### Activity
In the staking proposal, what share of the new issuance RING incentives would the separate KTON Staking module directly receive?

### Text segment
_ _ _ _

The current Collator Staking consists of the ring pool and kton pool, each sharing 50% of the power. While they help in selecting the Collator List, they also share a total of 40% of the new issuance RING incentives, which means 20% each from the new issuance RING.
It is suggested to separate the KTON pool from the Collator Staking, creating an independent KTON Staking module that directly shares 20% of the new issuance RING incentives. The original Collator Staking would then be entirely made up of the RING pool, helping to select the collator list while also sharing the same 20% of the new issuance RING incentives as before. With these changes, KTON Staking will gain more visibility than before, enhancing the effectiveness of incentives. Collators will no longer share commissions from the KTON pool, but considering their role in the system is primarily to maintain liveness, the commission incentives from the RING pool should be entirely sufficient. Additionally, the confusing and hard-to-communicate concept of Power in the current Collator Staking can be dismissed. Clarity in naming and concepts is crucial and will aid in community discussions and in clarifying viewpoints. It’s also worth re-emphasizing that the economic incentives for both the ring pool and kton pool are intended to remain the same as they currently are, to avoid discussions related to the amount of incentives.
Note: Engineers should be reminded to pay attention to the code related to account migration from 1.0 to 2.0, ensuring proper handling and awareness of the above changes.

_ _ _ _

### Provided information
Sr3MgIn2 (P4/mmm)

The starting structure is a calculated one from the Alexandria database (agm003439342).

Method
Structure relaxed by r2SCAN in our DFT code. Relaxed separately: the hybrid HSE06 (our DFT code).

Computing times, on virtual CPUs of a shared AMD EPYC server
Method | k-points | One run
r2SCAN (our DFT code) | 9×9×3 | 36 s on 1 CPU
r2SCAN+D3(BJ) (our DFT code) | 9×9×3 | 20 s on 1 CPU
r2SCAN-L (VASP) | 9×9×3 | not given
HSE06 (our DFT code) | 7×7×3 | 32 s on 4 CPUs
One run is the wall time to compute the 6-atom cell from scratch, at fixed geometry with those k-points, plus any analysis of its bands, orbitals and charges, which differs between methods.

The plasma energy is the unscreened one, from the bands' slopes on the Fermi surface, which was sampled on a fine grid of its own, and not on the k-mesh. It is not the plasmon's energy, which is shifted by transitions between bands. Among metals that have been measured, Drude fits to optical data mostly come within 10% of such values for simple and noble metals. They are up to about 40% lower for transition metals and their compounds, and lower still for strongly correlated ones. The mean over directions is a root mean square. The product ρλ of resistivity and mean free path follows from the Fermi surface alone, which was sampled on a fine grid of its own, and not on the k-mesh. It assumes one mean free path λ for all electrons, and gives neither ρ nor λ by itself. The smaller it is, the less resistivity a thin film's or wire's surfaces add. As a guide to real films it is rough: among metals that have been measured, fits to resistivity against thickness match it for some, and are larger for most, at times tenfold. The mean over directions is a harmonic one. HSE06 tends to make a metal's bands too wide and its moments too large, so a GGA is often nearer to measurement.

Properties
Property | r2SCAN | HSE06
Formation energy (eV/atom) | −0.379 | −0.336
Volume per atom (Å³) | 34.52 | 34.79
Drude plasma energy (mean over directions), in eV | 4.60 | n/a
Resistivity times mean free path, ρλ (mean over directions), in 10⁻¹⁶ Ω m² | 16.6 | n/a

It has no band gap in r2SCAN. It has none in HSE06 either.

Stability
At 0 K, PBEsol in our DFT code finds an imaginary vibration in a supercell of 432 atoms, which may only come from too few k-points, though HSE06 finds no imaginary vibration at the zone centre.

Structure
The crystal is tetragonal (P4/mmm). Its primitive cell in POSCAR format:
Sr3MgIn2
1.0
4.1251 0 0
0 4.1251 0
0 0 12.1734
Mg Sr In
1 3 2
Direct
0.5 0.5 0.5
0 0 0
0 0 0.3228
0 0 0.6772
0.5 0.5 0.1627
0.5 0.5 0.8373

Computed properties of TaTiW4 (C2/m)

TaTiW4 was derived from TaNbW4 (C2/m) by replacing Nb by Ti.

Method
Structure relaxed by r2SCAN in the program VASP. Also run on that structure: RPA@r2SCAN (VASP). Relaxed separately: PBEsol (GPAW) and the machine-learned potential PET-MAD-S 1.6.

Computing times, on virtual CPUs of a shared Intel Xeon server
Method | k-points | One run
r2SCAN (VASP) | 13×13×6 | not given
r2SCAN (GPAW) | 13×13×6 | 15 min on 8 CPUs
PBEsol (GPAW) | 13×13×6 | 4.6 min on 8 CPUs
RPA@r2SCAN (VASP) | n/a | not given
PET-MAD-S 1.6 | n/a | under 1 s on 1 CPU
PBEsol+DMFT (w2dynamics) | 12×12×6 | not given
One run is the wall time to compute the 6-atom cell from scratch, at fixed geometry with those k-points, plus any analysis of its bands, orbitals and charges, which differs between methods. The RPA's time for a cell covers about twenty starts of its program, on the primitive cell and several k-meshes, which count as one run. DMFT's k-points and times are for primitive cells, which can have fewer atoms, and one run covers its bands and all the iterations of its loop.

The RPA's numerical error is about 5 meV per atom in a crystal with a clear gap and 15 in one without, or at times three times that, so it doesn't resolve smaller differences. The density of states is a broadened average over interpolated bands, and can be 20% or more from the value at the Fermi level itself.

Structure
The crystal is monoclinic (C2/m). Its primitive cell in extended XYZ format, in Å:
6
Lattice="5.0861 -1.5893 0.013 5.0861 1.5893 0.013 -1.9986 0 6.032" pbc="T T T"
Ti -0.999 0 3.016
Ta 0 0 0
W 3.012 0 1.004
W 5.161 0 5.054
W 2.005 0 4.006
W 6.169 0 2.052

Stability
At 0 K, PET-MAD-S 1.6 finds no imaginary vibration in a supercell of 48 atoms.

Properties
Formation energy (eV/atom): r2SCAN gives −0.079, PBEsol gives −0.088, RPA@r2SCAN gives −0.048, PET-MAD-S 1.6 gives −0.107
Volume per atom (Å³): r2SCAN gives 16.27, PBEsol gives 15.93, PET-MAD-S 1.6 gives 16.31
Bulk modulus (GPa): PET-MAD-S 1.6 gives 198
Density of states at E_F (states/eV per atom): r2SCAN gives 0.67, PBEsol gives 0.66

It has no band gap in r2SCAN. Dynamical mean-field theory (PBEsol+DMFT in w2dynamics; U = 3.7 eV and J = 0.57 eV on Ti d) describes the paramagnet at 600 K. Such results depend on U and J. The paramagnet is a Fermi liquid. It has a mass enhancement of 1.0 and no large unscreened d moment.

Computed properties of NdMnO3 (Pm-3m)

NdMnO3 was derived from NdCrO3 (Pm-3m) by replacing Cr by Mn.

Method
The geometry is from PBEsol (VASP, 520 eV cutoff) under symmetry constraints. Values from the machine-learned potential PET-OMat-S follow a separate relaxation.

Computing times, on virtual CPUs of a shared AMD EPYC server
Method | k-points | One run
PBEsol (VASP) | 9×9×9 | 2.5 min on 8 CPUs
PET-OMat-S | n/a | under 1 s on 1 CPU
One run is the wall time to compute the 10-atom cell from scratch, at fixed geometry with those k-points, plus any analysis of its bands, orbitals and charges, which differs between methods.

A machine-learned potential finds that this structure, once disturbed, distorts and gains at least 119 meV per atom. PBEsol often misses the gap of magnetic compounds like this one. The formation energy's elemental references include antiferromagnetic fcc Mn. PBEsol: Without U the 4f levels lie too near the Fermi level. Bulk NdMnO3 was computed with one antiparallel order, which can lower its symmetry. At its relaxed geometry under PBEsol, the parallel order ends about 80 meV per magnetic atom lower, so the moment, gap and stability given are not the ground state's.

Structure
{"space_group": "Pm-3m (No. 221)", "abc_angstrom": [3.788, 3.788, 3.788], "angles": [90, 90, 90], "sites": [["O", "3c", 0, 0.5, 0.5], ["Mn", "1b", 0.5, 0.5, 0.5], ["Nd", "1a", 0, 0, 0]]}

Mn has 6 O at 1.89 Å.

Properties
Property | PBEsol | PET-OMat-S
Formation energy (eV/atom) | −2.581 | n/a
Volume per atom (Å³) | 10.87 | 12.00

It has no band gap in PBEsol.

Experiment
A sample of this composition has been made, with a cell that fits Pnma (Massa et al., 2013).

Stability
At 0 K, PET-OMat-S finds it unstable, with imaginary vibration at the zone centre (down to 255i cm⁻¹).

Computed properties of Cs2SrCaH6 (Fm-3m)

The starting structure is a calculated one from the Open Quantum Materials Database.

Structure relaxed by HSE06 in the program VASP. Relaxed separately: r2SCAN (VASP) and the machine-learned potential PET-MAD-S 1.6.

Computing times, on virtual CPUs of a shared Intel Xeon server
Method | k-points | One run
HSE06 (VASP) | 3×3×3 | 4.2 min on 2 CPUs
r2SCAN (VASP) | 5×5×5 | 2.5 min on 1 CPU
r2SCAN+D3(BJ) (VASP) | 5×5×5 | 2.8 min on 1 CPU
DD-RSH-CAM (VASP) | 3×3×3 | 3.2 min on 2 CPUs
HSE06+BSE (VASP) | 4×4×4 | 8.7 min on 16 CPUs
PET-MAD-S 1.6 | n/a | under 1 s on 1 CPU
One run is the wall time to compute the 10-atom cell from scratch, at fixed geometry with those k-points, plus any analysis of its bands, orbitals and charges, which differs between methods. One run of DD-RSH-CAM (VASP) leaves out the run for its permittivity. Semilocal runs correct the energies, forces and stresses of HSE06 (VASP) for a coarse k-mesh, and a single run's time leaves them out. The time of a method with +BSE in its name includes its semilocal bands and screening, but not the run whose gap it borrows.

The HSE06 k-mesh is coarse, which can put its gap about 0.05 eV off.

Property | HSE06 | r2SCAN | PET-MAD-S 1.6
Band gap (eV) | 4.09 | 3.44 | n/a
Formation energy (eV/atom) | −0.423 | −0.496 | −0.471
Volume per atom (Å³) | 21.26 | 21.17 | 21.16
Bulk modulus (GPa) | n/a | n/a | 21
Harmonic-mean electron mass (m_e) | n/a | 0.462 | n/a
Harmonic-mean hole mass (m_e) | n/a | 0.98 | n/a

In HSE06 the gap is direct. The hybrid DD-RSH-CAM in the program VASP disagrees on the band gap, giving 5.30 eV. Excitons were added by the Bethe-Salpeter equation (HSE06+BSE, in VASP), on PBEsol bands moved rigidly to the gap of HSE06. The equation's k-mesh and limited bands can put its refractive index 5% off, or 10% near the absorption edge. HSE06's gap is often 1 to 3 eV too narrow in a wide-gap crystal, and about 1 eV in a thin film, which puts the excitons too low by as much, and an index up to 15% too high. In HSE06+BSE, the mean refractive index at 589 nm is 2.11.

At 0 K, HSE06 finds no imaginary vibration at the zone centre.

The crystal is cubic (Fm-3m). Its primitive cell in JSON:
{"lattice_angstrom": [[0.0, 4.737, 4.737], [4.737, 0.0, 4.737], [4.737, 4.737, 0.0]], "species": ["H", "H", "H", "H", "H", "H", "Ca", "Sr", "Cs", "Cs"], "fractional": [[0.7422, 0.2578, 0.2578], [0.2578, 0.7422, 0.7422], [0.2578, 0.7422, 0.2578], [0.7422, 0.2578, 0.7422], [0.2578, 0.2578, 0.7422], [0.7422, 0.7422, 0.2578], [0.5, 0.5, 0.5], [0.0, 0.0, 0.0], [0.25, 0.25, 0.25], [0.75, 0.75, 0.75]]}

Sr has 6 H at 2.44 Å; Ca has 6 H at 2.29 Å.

_ _ _ _

### Task answer
20%